WORK ITEM: According to the text on data recovery from drives with bad sectors, what does the time needed to create the image primarily depend on?

EXCERPT TO READ:
Data Recovery from Drives with Bad Sectors

If at all possible you need to make an image of your drive. You can do this yourself with a commercial disk utilities, or you can give it to a data recovery service company. If the drive is making unusual noises you should not try to make the image yourself, as this could physically damage the drive.

Imaging a drive is not an easy process. You willneed some commercial imaging software installed on a separate computer that has enough space on its hard drive to store the entire image of the bad drive. The time it takes to create the image primarily depends on the number of bad sectors on the drive. It ranges from 30 minutes to several days, and the computer cannot be used for anything else during this time.

An alternative way is to attach an external USB drive to the faulty computer as a second slave hard drive. If you decide to do this, it is better to use the IDE ports on the motherboard rather than on an additional PCI card, as the motherboard ports have better error handling - a very important feature when you are attempting data recovery. When you have made an image, you can run one of several commercial logical data recovery software packages. These are frequently part of the imaging software.

GIVEN RECORDS:
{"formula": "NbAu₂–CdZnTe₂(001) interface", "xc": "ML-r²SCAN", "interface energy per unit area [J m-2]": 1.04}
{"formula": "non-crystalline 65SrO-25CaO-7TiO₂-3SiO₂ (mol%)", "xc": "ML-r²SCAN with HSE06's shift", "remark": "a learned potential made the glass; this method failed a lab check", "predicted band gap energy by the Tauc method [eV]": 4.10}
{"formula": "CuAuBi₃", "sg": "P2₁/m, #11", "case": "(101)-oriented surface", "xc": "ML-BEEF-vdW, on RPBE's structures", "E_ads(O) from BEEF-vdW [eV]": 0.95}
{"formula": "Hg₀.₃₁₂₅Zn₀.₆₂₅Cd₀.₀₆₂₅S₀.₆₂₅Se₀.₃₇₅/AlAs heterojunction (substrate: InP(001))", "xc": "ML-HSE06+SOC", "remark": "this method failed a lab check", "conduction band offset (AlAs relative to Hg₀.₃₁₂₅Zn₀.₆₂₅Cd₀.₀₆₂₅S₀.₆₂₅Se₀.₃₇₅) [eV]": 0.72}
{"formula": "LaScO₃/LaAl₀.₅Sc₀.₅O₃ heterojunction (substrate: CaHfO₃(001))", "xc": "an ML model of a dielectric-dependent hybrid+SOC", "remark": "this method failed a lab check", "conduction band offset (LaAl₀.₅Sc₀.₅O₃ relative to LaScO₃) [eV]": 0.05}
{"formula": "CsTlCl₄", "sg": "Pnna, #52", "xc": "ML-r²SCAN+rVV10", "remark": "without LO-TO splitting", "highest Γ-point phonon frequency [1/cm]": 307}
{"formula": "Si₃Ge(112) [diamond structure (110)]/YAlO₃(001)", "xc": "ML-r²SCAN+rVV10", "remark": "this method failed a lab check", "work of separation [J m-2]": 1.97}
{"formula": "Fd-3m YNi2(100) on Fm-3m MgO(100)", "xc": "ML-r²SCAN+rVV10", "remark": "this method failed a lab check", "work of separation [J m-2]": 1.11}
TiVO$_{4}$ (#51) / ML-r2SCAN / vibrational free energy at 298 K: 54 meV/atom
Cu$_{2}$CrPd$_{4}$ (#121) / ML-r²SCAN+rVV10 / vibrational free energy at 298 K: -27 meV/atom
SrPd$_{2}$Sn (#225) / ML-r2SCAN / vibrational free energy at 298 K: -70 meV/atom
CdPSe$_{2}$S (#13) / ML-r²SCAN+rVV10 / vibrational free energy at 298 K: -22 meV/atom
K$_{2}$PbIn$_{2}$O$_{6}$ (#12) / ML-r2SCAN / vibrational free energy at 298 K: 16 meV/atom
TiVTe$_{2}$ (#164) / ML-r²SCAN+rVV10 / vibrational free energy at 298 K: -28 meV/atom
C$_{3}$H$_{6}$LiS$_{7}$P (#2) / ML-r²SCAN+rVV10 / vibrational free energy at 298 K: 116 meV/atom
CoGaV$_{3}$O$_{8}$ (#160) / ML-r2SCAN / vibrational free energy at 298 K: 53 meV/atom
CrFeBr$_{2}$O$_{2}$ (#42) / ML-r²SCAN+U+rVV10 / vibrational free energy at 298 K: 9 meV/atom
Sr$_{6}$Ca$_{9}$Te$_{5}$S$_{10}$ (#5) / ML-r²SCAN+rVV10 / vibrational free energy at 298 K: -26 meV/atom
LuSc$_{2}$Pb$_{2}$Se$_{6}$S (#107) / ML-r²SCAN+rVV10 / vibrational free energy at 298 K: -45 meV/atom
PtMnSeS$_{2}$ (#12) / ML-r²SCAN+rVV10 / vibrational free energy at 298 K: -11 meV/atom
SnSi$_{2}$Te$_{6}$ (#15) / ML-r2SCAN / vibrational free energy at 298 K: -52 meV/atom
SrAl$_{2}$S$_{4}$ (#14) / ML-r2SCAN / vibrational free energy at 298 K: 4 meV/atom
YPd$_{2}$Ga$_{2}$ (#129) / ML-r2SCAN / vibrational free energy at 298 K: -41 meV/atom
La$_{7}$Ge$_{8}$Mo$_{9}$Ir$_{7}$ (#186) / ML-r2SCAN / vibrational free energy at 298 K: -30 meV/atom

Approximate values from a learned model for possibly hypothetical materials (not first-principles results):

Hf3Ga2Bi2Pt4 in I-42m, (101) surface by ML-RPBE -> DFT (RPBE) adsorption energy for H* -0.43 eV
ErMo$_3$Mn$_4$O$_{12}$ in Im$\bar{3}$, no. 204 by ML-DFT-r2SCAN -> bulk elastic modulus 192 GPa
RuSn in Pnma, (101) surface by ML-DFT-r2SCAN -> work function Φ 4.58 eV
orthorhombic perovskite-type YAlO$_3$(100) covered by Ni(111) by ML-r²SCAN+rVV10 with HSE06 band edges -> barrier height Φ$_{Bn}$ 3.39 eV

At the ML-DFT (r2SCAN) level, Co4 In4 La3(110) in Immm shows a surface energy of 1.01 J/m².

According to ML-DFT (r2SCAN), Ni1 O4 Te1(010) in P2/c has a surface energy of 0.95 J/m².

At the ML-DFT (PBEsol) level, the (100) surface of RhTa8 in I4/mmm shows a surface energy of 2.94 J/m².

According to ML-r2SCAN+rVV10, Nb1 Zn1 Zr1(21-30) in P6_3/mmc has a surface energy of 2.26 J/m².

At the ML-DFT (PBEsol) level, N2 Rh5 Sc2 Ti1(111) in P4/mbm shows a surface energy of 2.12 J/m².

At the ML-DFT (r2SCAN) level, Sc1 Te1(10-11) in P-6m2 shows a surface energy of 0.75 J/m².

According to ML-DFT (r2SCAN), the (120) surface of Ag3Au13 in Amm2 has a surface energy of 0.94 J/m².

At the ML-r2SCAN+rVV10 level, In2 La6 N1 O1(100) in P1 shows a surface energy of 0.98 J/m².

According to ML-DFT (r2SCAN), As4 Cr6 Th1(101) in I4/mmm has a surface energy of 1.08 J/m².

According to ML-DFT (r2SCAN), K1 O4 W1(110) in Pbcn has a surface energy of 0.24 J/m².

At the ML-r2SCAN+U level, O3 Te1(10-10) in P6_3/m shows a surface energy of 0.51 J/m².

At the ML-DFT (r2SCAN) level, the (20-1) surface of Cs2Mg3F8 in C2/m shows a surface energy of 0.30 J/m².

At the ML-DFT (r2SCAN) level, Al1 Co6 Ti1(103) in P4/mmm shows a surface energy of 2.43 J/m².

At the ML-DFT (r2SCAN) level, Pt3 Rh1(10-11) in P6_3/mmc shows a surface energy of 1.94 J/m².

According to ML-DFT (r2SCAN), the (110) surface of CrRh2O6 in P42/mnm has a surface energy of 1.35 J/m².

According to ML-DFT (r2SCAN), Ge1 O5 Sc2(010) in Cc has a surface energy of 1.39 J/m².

EXPECTED OUTPUT: The number of bad sectors on the drive.